I agree with your positions about short seasons and brand new big bads.
However, I don’t think TNG, and classic Trek at large, have a future totally devoid of “the pains and pitfalls of present-day life”. For instance, Captain Maxwell blows up a bunch of Cardassian outposts, and there was that whole incident with the Pegasus and the cloaking device. These are clear instances showing in TNG’s world, we haven’t completely grown out of the darker parts of our nature.
I think the ideal of Star Trek is there is a future where we have overcome many of our problems, and when new (or old, sometimes) arise, we can work together to overcome them and improve ourselves.

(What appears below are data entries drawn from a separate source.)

Simulation summary

[PBE+D3(BJ)] BiS₃Sb₃Te₃ in P1, Liᵢ×, 30-atom supercell, referenced to the pure elements: formation energy = -0.87 eV
[rSCAN] ordered Si₀.₅Ge₀.₅O₂ in P6₃mc (remark: doubtful: it includes the strain energy of another functional's geometry): ΔH_mix relative to SiO₂ (P63/mmc) and GeO₂ (P63/mmc) = 6.330 meV atom⁻¹
[MEAM (force field)] CoCu intermetallic in P-3m1: atomic volume = 11.5 Å^3/atom
[LDA] Al₃GaIn₂Se₃Te₃, 2D sheet (remark: doubtful: it includes the strain energy of another functional's geometry): mixing energy relative to isostructural In₅GaTe₃Se₃ and Al₅GaTe₃Se₃ sheets = -14.19 meV atom⁻¹
[r2SCAN] PdAuSn₈ intermetallic in C222, (010) facet, 17.3 Å thick film (remark: doubtful): average DOS within approximately ±0.2 eV of the Fermi level = 0.420 states/eV per atom
[rev-vdW-DF2] Bi₂GeSb₂Te₇ in P-3m1, Teᵢ×, supercell size: 36 atoms: max. displacement of host atoms = 1.124 Å
[PBE+D3(BJ)] HfSnS2Se2 in P2/m: formation enthalpy = -0.95 eV atom⁻¹
[PBE] niobium zirconium titanium oxide Nb₂ZrTiO₈ in I4/mmm (remark: doubtful: it includes the strain energy of another functional's geometry): formation enthalpy = -2.71 eV atom⁻¹
[PBEsol] CuAl₄ intermetallic in Immm, (001) facet, 21.1 Å thick film: average DOS within approximately ±0.2 eV of the Fermi level = 0.388 states/eV per atom
[r2SCAN+rVV10] NbS₂Se₂W in Cm: average DOS within approximately ±0.2 eV of the Fermi level = 0.483 states/eV per atom
[r2SCAN] MgZnO2 in P3m1: K0 = 137 GPa
[HSE06] Ge₃Si₂Sn in Cm, (010) facet, d_slab = 6.1 Å, hydrogen termination: valence band maximum below the vacuum level = 5.09 eV
[PBE+D3(BJ)] NbW2MoS8 in Pmm2, neutral Mo-on-W antisite (site 2 of 2), 24-atom cell: average DOS within approximately ±0.4 eV of the Fermi level = 0.240 states/eV per atom
[BLYP] RuNi intermetallic in P4/mmm, (101) facet, 6.4 Å thick film: average DOS within approximately ±0.2 eV of the Fermi level = 1.540 states/eV per atom
[HSE06@PBE] ordered MoS₁.₅Se₀.₅ in Pm, V(Mo)× (next to 4 S and 2 Se), supercell size: 36 atoms: calculated largest energy gap near the Fermi level = 0.608 eV, calculated gap between the highest occupied and lowest unoccupied levels = 0.418 eV; vs observed: MoS1.5Se0.5 (alloy, P63/mmc): optical gap 1.79 eV (1 layer, photoluminescence)
[PBE] pyrite-type GeO₂, (001) facet, 9.5 Å thick film: specific surface energy = 0.79 J/m²
[PBEsol] tetragonal O₂Zr, (100) facet, 10.8 Å thick film: electron affinity χ = 2.35 eV; vs observed: O2Zr (phase not stated): electron affinity 2.07 eV
[LDA] rock-salt ClNa in Fm-3m, (001) facet, 11.2 Å thick film: valence band maximum below the vacuum level = 6.63 eV; vs observed: ClNa (Fm-3m): ionisation energy 8.54 eV (photoelectric threshold)
[PBEsol+D3(BJ)] silver gold telluride AgAuTe in Cmcm, (100) facet, 6.6 Å thick film (remark: doubtful: it includes the strain energy of another functional's geometry): specific surface energy = 0.69 J/m²
[r2SCAN] hafnium tantalum niobium carbide HfTaNbC₃ in I4mm, Sn(Nb), sublattice concentration 1/5: substitution energy E_sub = 5.38 eV
[PBE] scheelite GeO₄Zr, (001) facet, 5.3 Å thick film: valence band maximum below the vacuum level = 7.19 eV
[rSCAN] ordered Hf₀.₇₅Zr₀.₂₅O₂ in Amm2, Nb(Hf) (site 1 of 2), sublattice concentration 1/6 (remark: doubtful: it includes the strain energy of another functional's geometry): substitution energy E_sub = 3.64 eV
[PBE] Hf2CSn MAX phase in P63/mmc, neutral O interstitial, 32-atom cell: max. displacement of host atoms = 0.472 Å
[PBEsol] cobalt nickel silicide CoNi₂Si₆ in Immm, (100) facet, 7.6 Å thick film: average DOS within approximately ±0.2 eV of the Fermi level = 0.277 states/eV per atom
[PBE] tantalum niobium silicide TaNbSi in P3m1 (remark: without LO-TO splitting): highest optical phonon frequency at Γ = 415 cm-1
[Stillinger-Weber (force field)] Zn3STe2 in I-4m2: atomic volume = 25.5 Å^3/atom
[SevenNet-0 (machine-learned potential)] HgPb₃SeTe₃ in Amm2, V(Te)× (next to 2 Hg and 4 Pb), 32-atom supercell, referenced to the pure elements: formation energy = 0.51 eV
[PW91] FeB-type HfSi in Pnma, (010) surface, 9.4 Å film: work function φ = 3.60 eV
[PBEsol] YInN2 in R-3m, C substituting for N, 1 in 14: cell parameter a = 3.423 Å, unit cell dimension c = 15.93 Å, mean dopant-site bond length (CN = 6) = 2.399 Å, volume change per atom = 0.747 %
[PBE+D3(BJ)] InGa3Se4 in P21/m: cell parameter a = 6.655 Å, b-axis length = 3.830 Å, unit cell dimension c = 16.15 Å
[HSE06] CaZn2P2 in P-3m1, (11-20) surface, 6.0 Å film: valence band maximum below the vacuum level = 4.63 eV; vs observed: CaZn2P2 (P-3m1): ionisation energy 5 eV (powder, photoelectron yield spectroscopy)
[PBEsol] Ge₄Si₂W₃ in Fmm2: atomic volume = 14.4 Å^3/atom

In some ways, I think that Lower Decks embodies this extremely well. Because it’s supposed to be a comedy, it liberates the show from a lot of modern sci-fi conventions; this allows a largely utopian environment for our Federation characters where they’re free to help each other evolve far beyond the borderline insane sitcom archetypes they started the show as.
To be fair, the mirror universe in general, even in the DS9 era, is kind of Star Wars-y.
In general, though, it sometimes gets annoying when the franchises swap aesthetics, even back to V when they did bargain bin Mos Eisley (the bar in III was hilariously campy, though). Recently, I watched the first episode of a certain Star Wars series on a friend’s recommendation (I wouldn’t have otherwise), and at one point, I was like, “What the heck! This is supposed to be a rough pirate ship, but there’s so little weathering on the set that this could be a Federation starship!”